Rainy Hong Kong skyline just as I saw it

I just spent a couple of days in Hong Kong. Wow! I had a wonderful time!

Hong Kong has a special place in my heart. I used to travel to Hong Kong on visa trips from Japan before I managed to get a permanaent visa sponsor, so for I while I was going there every few months from Tokyo. I used Hong Kong as a hub to go to Thailand and even the US. I nearly always stayed at Chung King Mansions in a youth hostel or small hotel room. It was certainly shoestring traveling but it was good enough for me and had a certain character. That was how I first got on the backpacker curcuit, which I would eventually explore in detail upon my 30th birthday when I left Japan for good. Ironically, I met Salomae during my round the world sojourn and ended up taking a couple more visa trips from Taiwan.

One thing I always enjoyed about Hong Kong was it’s amazing skyline. Every time I came back I was treated to a new really cool looking skyscraper. I was amazed with the when I first saw it. Back in 1987, I visited Bank of America (I have no idea why I needed to go there but the trip remains vivid in my mind) and it was housed in the coolest building I’d ever seen. It was black and had bulding windows poking out. That building is now hidden behind the towers that have grown around it. The tallest now dwarves it.

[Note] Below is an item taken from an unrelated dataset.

ML estimates for possibly hypothetical materials.

At the ML-r2SCAN+rVV10 with HSE06 band edges level, a film of Ag (111) on YAlO3 (010) (orthorhombic perovskite type) shows a Schottky barrier Φ_n of 4.25 eV. According to ML-r2SCAN+rVV10 with HSE06 band edges, a film of Pb (001) on LaPO4 (001) (monazite type) has a Schottky barrier Φ_n of 3.02 eV.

Kowloon has changed a lot too. Chung King Mansions is in Tsim Tsa Choi on Kowloon, so I know it well. When I last visited in 1996 when I was living in Taiwan and Salomae and her sister Evah were burgeoning pop stars, all of these fancy shopping malls had showed up where the old pier used to be and some of the buildings had been replaced with newer versions of themselves. Now, it is fully developed. In fact, Hong Kong is fully developed, in the sense of “developed country.” I doubt they’ll ever be done putting up the coolest buidlings in the world though. I was amazed to see skysrapers in Kowloon. I stayed in Mongkok this time, a few stops from Tsim Tsa Choi, and stayed nearby a building that would put any going up in Beijing to shame, the . I’ve been watching the buildings go up in Beiijing, but it will be 20 years at least to get where Hong Kong is now. And by that time, Hong Kong will still be twenty years ahead!